Backup and restore performance can be improved in different ways, depending on the backup type:
- Physical backup: Improving the performance of a physical backup can be done by performing the backup in parallel and copying the files using more than one task. The more tasks you use, the more it will impact the current system. When backing up, you can skip certain files. You won't need the following:
- Any files placed in the data directory by DBA that shouldn't actually be there
- Any files in pg_wal
- Any old server log files in pg_log (even the current one)
Remember, it's safer not to try to exclude files at all because, if you miss something critical, you may end up with data loss. Also remember that your backup speed may be bottlenecked by your disks or your network. Some larger systems have dedicated networks in place, solely for backups.
- Logical backup: As explained in a previous recipe, if you want to back up all databases in a database server, then you should use multiple pg_dump tasks running in parallel. You may want to increase the dump speed of a pg_dump task, but there really isn't an easy way of doing that right now. If you're using compression, look at the There's more... at the end of this recipe.
- Physical restore: Just as with physical backup, it's possible for us to put everything back quicker if we use parallel copy, which is able to speed things up by automatically reusing existing files.
- Logical restore: Whether you use psql or pg_restore, you can speed up the program by assigning maintenance_work_mem = 128MB or more, either in postgresql.conf or on the user that will run the restore. If neither of those ways is easily possible, you can specify the option using the PGOPTIONS environment variable, as follows:
export PGOPTIONS ="-c work_mem = 128000"
This will then be used to set that option value for subsequent connections.
If you are running archiving or streaming replication, then transaction log writes may become a problem. This can be mitigated by increasing the size of the WAL buffer and making checkpoints less frequent for the duration of the recovery operation. Set wal_buffers between 16 MB and 64 MB, and set max_wal_size to a large value such as 20 GB so that it has room to breathe.

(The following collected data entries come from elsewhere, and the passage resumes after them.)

Estimated by a model fitted to DFT

ML-estimated r2SCAN+rVV10 run on film of cubic MgPd (100) on trigonal Co2AlSi2 (11-20) finished: W_sep = 3.15 J m-2
ML-estimated r2SCAN+rVV10 run on film of antifluorite Rh2P (100) on cubic CoAl2O4 (100) (remark: this method failed a lab check: work of separation) finished: W_sep = 2.15 J m-2
ML-estimated r2SCAN+rVV10 run on film of cubic LaH2 (111) on orthorhombic Cs2P3 (111) (remark: this method failed a lab check: work of separation) finished: W_sep = 0.62 J m-2
ML-estimated r2SCAN+rVV10 run on Fm-3m Cu(110) on Pnma Ca2SiO4(010) (remark: this method failed a lab check: work of separation) finished: W_sep = 1.14 J m-2
ML-estimated r2SCAN+rVV10 run on cubic perovskite-structured SrMoO3 (110) with an Os (0001) overlayer (remark: this method has passed no lab check, and failed one on pairs that react) finished: W_sep = 2.32 J m-2
ML-estimated r2SCAN+rVV10 run on film of tetragonal Y2BiO2 (001) on orthorhombic ZrPtGe (001) finished: W_sep = 2.59 J m-2
ML-estimated r2SCAN+rVV10 run on film of ζ-Fe2N-type W2C (010) on low-BaSi2O5 (100) (remark: this method failed a lab check: work of separation) finished: W_sep = 0.65 J m-2
ML-estimated r2SCAN+rVV10 run on film of hexagonal Ti (0001) on FeSi-type PdGa (100) finished: W_sep = 3.62 J m-2
ML-estimated r2SCAN+rVV10 run on CuAl2-structured W2B (101) with an Ir (001) overlayer (remark: this method has passed no lab check, and failed one on pairs that react) finished: W_sep = 6.38 J m-2
ML-estimated r2SCAN+rVV10 run on Pm-3m LaZn(100) on Pnma NaMgF3(010) (remark: this method failed a lab check: work of separation) finished: W_sep = 1.02 J m-2
ML-estimated r2SCAN+rVV10 run on film of body-centered cubic W (110) on rhombohedral Y2C (10-14) finished: W_sep = 2.93 J m-2
ML-estimated r2SCAN+rVV10 run on film of rutile-type RuO2 (100) on rhombohedral RbLaSe2 (0001) (remark: this method failed a lab check: work of separation) finished: W_sep = 0.42 J m-2
ML-estimated r2SCAN+rVV10 run on Pnma ZrPtGe(001) on Pm-3m TmIn3(100) finished: W_sep = 2.84 J m-2
ML-estimated r2SCAN+rVV10 run on I4/mmm TiAl3(001) on Pm-3m RuAl(100) finished: W_sep = 5.69 J m-2
ML-estimated r2SCAN+rVV10 run on film of B2 NdCd (111) on cubic LuPd (110) finished: W_sep = 2.05 J m-2
ML-estimated r2SCAN+rVV10 run on film of C11b TaNi2 (001) on cubic PbS (100) (remark: this method failed a lab check: work of separation) finished: W_sep = 2.18 J m-2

Rough figures, taken from calculations and perturbed at random

formula & space group & system & functional & remark & result \\
\hline
m-HfO2 & - & (Y_Hf + Ta_Hf) complex & approximate HSE06 & - & binding energy (> 0 is attractive) for (Ta_Hf–Y_Hf)⁰ formed from Ta_Hf⁺ + Y_Hf⁻ 0.19 eV \\
beta-Si3N4 & - & (Mg_Si + Ge_Si) complex & approximate HSE06 & - & binding energy (> 0 is attractive) for (Ge_Si–Mg_Si)⁰ formed from Ge_Si⁰ + Mg_Si⁰ -0.01 eV \\
monoclinic InGaZnO4 & P2/m, #10 & (Va_Ga + Si_Ga) complex, atomically ordered alloy & approximate HSE06 & Si_Ga–v_Ga can rearrange into a lower defect; v_Ga can rearrange into a lower defect & binding energy (> 0 is attractive) for (Si_Ga–Va_Ga)²⁻ formed from Si_Ga⁺ + Va_Ga³⁻ 1.42 eV \\
wurtzite AlN & P63mc, #186 & (Li_Al + Ga_Al) complex & approximate HSE06 & - & binding energy (> 0 is attractive) for (Ga_Al–Li_Al)⁺ formed from Ga_Al⁰ + Li_Al⁺ -0.05 eV \\
hexagonal BN & - & (Mg_B + C_N) complex & approximate HSE06 & C_N–Mg_B(-1) has rearranged away from the named sites; C_N–Mg_B(-2) has rearranged away from the named sites & trap level Et − Ev (2−/−) 3.14 eV \\
monoclinic ZrO2 & P21/c & Sr on Zr's site next to Y on Zr's site & approximate HSE06 & the host may rearrange around Sr_Zr–Y_Zr(-1) & trap level Et − Ev (3−/−) 1.83 eV \\
hexagonal La2O3 & P-3m1, #164 & (Va_O + Va_La) complex & approximate HSE06 & - & trap level Et − Ev (2−/−) 4.54 eV \\
β-Ga2O3 & - & (C_O + C_O) complex & approximate HSE06 & - & trap level Et − Ev (−/+) 2.97 eV \\
θ-Al2O3 & C2/m & F on O's site next to interstitial H & approximate HSE06 & - & binding energy (> 0 is attractive) for (F_O–H_i)²⁺ formed from F_O⁺ + H_i⁺ 0.08 eV \\
diamond cubic Si & Fd-3m, #227 & (H_i + Zn_Si) complex & approximate HSE06 & - & binding energy (> 0 is attractive) for (Zn_Si–H_i)⁰ formed from Zn_Si⁻ + H_i⁺ 1.75 eV \\
cubic GaP & - & (H_i + Va_P) complex & approximate HSE06 & v_P–H_i can rearrange into a lower defect; v_P can rearrange into a lower defect & binding energy (> 0 is attractive) for neutral defects 2.54 eV \\
zinc-blende ZnS & F-43m, #216 & (Va_Zn + Va_S) complex & approximate HSE06 & - & binding energy (> 0 is attractive) for (Va_S–Va_Zn)⁰ formed from Va_S²⁺ + Va_Zn²⁻ 2.45 eV \\
alpha-quartz GeO2 & P3121, #152 & (N_O + F_O) complex & approximate HSE06 & F_O–N_O(+1) has rearranged away from the named sites & binding energy (> 0 is attractive) for (F_O–N_O)⁺ formed from F_O⁺ + N_O⁰ 0.06 eV \\
cubic CdTe & - & (H_i + Ag_Cd) complex & approximate HSE06 & - & binding energy (> 0 is attractive) for neutral defects 2.15 eV \\
HfSiO4 & I41/amd & vacancy of O next to a vacancy of O & approximate HSE06 & - & trap level Et − Ev (3−/2−) 6.76 eV \\
α-quartz SiO2 & P3221 & C on O's site next to interstitial H & approximate HSE06 & - & trap depth Ec − Et (−/0) 2.93 eV \\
Estimates for ideal, clean interfaces

When a tetragonal TiH2(101)/cubic HfRu(100) junction is calculated with ML-predicted r²SCAN+rVV10, the work of separation is 3.56 J/m².
We ran ML-predicted r²SCAN+rVV10 on Fm-3m CoSi2(110) on P3121 Te(10-10) (remark: this method failed a lab check: work of separation) and found that its work of separation is 1.13 J/m².
When La(111) deposited on ZrO2(100) (polar orthorhombic hafnia type) is calculated with ML-predicted r²SCAN+rVV10 (remark: this method failed a lab check: a work of adhesion's change between two substrates), the work of separation is 1.8 J/m².
When a cubic Fe(110)/monoclinic ZrTe3(001) junction is calculated with ML-predicted r²SCAN+rVV10, the work of separation is 1.67 J/m².
When a cubic ScAl3(100)/B2 TiTc(100) junction is calculated with ML-predicted r²SCAN+rVV10, the work of separation is 4.61 J/m².
We ran ML-predicted r²SCAN+rVV10 on a TaN(10-10) (P-6m2)/monoclinic Gd3BiO3(20-1) junction (remark: this method failed a lab check: work of separation) and found that its work of separation is 1.7 J/m².
When a cubic GaAs(100)/cubic Ge(100) junction is calculated with ML-predicted r²SCAN+rVV10, the work of separation is 1.84 J/m².
When a bcc Mo(110)/hexagonal MnAs(10-10) junction is calculated with ML-predicted r²SCAN+rVV10, the work of separation is 2.91 J/m².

Machine-learning estimates, not calculations

With ML-predicted r2SCAN+rVV10, we obtain for the Ir(001)/bismite-structured Bi2O3(−101) interface (remark: this method failed a lab check: a work of adhesion's change between two substrates) a work of separation of 1.61 J/m².
With ML-predicted r2SCAN+rVV10, we obtain for Cr(100) on Ge(111) (remark: this method failed a lab check: work of separation) a work of separation of 2.4 J/m².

Rough figures, taken from calculations and perturbed at random

With approximate hybrid DFT (HSE06), we obtain for the Cu-Sc pair (Cu_i–Sc_Hf) in m-hafnium oxide a (+/2+) defect level above the top of the valence band of 0.45 eV.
Every entry in this file is a machine-learned estimate of what the listed functional would return, not a calculated or measured result. Some random noise has been added.

Result for Mg at a site normally held by Ti and the vanadium interstitial in adjacent positions in the rutile TiO2 lattice, surrogate HSE06 level, pair binding energy (energy of the isolated neutral defects minus that of the neutral pair): 4.8 eV.
The value we adopt for the surrogate HSE06 binding energy (separated minus paired, all defects neutral) of the nearest-neighbour pair of one C atom in place of a host N atom and a single As atom replacing N in Si3N4 is 1.2 eV.
The stepwise interstitial binding energy obtained with surrogate HSE06 for an extra Mn atom between lattice sites trapped by a monovacancy with three Sn substituted in its first shell in Si (remark: all defects neutral) is about 2.1 eV.
The predicted binding energy (energy released when two neutral defects form a neutral pair) for the Bi_O substitutional defect adjacent to interstitial Ta in rhombohedral LaAlO3, using surrogate HSE06, is about 4.7 eV.
Note on H at an interstitial site at the plane of contact between TiSi2 and Ge(111) (remark: an idealized interface): energy of segregation (dopant at the optimal interface site minus dopant in the semiconductor) with surrogate r2SCAN is -1.1 eV.
With surrogate HSE06, the pair stabilization energy (energy saved by combining two neutral defects into a neutral complex) for the As-on-Mo substitution with an adsorbed W atom as its nearest neighbour in monolayer MoS2 is 2.8 eV.
The short answer is that the surrogate HSE06 neutral complex binding energy for a defect pair in θ-Al2O3 with one Ba atom in place of a host Al atom next to the W_i defect is 6.0 eV.
Checked the surrogate r2SCAN dopant segregation energy (best interface site relative to the semiconductor interior, negative if the interface is preferred) for Zn occupying one Ge site at the Ag (fcc)/Ge(110) interface (remark: an idealized interface) and got -0.5 eV.
This section concerns a film of TiN(001) on C-ended W2C(110) (ζ-Fe2N structure) with 1.1e15 Al atoms per square centimetre at the interface (remark: not checked against measurements), whose relaxed work of separation (cost per unit area of detaching the film, with the impurity on the more favourable face) in surrogate r2SCAN is about 1.2 J/m².
Note on a pair of adjacent defects in SiGe (F-43m) comprising one P atom in place of a host Ge atom and the Re-on-Si substitution: neutral-pair binding energy (positive when the pair is more stable than its separate neutral parts) with surrogate HSE06 is 1.8 eV.
Entry for NiGe on Si(001) with the Zn interstitial at the interface (remark: an idealized interface): surrogate r2SCAN interfacial dopant segregation energy = -1.9 eV.
In surrogate r2SCAN, the work of separation (relaxed, with the impurity staying on whichever surface gives the lower energy) associated with an interface holding O at a coverage of 0.43 ML between Sc(0001) and TaN-ended ε-TaN-type TaN(0001) (remark: not checked against measurements) is 4.4 J/m².
The surrogate HSE06 binding energy (neutral pair relative to its separate neutral parts, positive if bound) for one Li atom in an interstitial position directly beside a single Mn atom replacing Hf in HfZrO4 is 5.12 eV.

If you aren't running archiving or streaming replication, or you've turned it off during the restore, then you'll be able to minimize the amount of transaction log writes. In that case, you may wish to use the single-transaction option, as that will also help improve performance.
If a pg_dump was made using -F c (custom format), then we can restore in parallel, as follows:
pg_restore -j NumJobs
You'll have to be careful about how you select the degree of parallelism to use. A good starting point is the number of CPUs of the server. Be very careful that you don't overflow the available memory when using parallel restore. Each job will use memory up to the value of maintenance_work_mem, so the whole restore could begin swapping when it hits larger indexes later in the restore. Plan the size of shared_buffers and maintenance_work_mem according to the number of jobs specified.
Whatever you do, make sure you run ANALYZE afterwards on every object that was created. This will happen automatically if autovacuum is enabled. It often helps to disable autovacuum completely while running a large restore, so double-check that you have it switched on again after the restore. The consequence of skipping this step will be extremely poor performance when you start your application again, which can easily make everybody panic.